But wait. There’s more.
I made a mistake in the step-by-step posting and then the forum software wouldn’t let me correct it. !@#$%. It’s correct now, but you should look fresh to make sure.
And I found the step by step explanation.
“Read Your Chapter” Detailed Notes
— Read your chapter with wired headphones.
Highly recommended. Once you get accustomed to your own voice in your ears, all your volume, emphasis, and expression errors go away—or give you obvious notes that you need to fix them. Wireless headphones/earphones can complicate a recording session and cause problems.
— a quiet, echo-free room.
Echoey, Recording-In-The-Bathroom Voice can’t be fixed, and the noisy Metrobus going by can’t be removed.
I can do very respectable recordings in my garage.

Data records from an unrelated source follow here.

| 0.00 | 0.521 | 0.897 | 0.889 | 0.506 |
| 0.85 | 0.497 | 0.897 | 0.874 | 0.558 |
| 1.70 | 0.453 | 0.881 | 0.857 | 0.737 |
| 2.53 | 0.390 | 0.874 | 0.851 | 1.005 |
| 3.36 | 0.325 | 0.878 | 0.854 | 1.135 |
| 4.35 | 0.259 | 0.888 | 0.861 | 1.064 |
| 5.35 | 0.231 | 0.883 | 0.849 | 0.970 |
| 6.33 | 0.230 | 0.879 | 0.846 | 0.431 |
| 7.33 | 0.224 | 0.884 | 0.840 | 0.380 |

Hop 16 takes the ion from the site of atom 33 in cell [−1 0 0] to that of atom 27. At the highest image its neighbours are Rb at 3.08, Rb at 3.10, Tl at 3.53, Cs at 3.72, Au at 3.93, K at 3.97 Å. The tries that converged had saddles at 0.808, 0.808 and 0.813 eV.

| Path (Å) | x | y | z | Energy (eV) |
| --- | --- | --- | --- | --- |
| 0.00 | -0.062 | 0.192 | 0.693 | 0.118 |
| 0.76 | -0.063 | 0.206 | 0.682 | 0.127 |
| 1.51 | -0.060 | 0.211 | 0.682 | 0.438 |
| 2.27 | -0.048 | 0.235 | 0.674 | 0.662 |
| 3.00 | -0.046 | 0.264 | 0.643 | 0.762 |
| 3.74 | -0.027 | 0.313 | 0.593 | 0.808 |
| 4.66 | -0.002 | 0.379 | 0.525 | 0.735 |
| 5.59 | 0.028 | 0.440 | 0.465 | 0.580 |
| 6.52 | 0.050 | 0.475 | 0.430 | 0.518 |

Hop 18 takes the ion from the site of atom 46 in cell [0 0 0] to that of atom 35. At the highest image its neighbours are Au at 2.25, Au at 3.06, K at 3.26, Rb at 3.29, F at 3.31, Tl at 3.49 Å. The tries that converged had saddles at 1.124, 1.124 and 1.123 eV.

| Path (Å) | x | y | z | Energy (eV) |
| --- | --- | --- | --- | --- |
| 0.00 | 0.365 | 0.817 | 0.529 | 1.123 |
| 1.04 | 0.346 | 0.816 | 0.541 | 0.874 |
| 2.08 | 0.331 | 0.820 | 0.532 | 0.810 |
| 3.12 | 0.290 | 0.857 | 0.526 | 0.894 |
| 4.16 | 0.239 | 0.907 | 0.513 | 0.964 |
| 5.21 | 0.185 | 0.947 | 0.506 | 0.857 |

The boxes make terrific soundproofing, but I have to do it at night for best neighborhood background sound and I still have to pause periodically to miss the Metrobus.
— Edit the work.
Edit the work to get rid of of reading noises and mistakes. ACX told me my submitted test file was Practically Perfect in Every Way, but they couldn’t deal with my mouth noises. Tongue Ticks, Lip Smacks, and Glottal Stops are hard to fix and have the story still sound natural. Good luck.
There’s a Post Production editing job what should not be entirely post production. If you make a mistake, stop reading, leave the recorder running, look back to the next even sentence or phrase and read the whole sentence again with the correction. Continue on. When you get to the end of the chapter, Export a WAV Microsoft Protection File.
Only then roll the performance back and remove the broken sentence and do other corrections and edits. If you wait until next week to correct the error, you will never get a matching tone, pitch, emphasis, and rhythm.
— Tools > Apply Macro.
36Audiobook-Mastering-Macro is a one-step collection of tools that includes a rumble filter, a loudness setting tool, and tip and peak corrector. It’s possible your chapter will come out the other end sounding OK and passing the ACX audiobook sound standards. I actually did this once with a test I recorded.
— ACX-Check.
ACX-Check will tell you your chapter sound standards: Peak, RMS (Loudness), and Noise. Last I looked, the on-line ACX Audiolab will not tell you noise.
Noise can get you into trouble. ACX-Check does not like Blackness of Space, Dead-Zero Sounds such as Generate > Silence. ACX uses that as an indicator that you have over-processed your chapter. Heavy noise reduction and other processing can cause vocal tone distortions. If you have to cover up something, do it with your own room tone.
It’s not unusual to need a little push to pass ACX Noise. Classic Noise Reduction can be applied at the gentle 6, 6, 6 settings.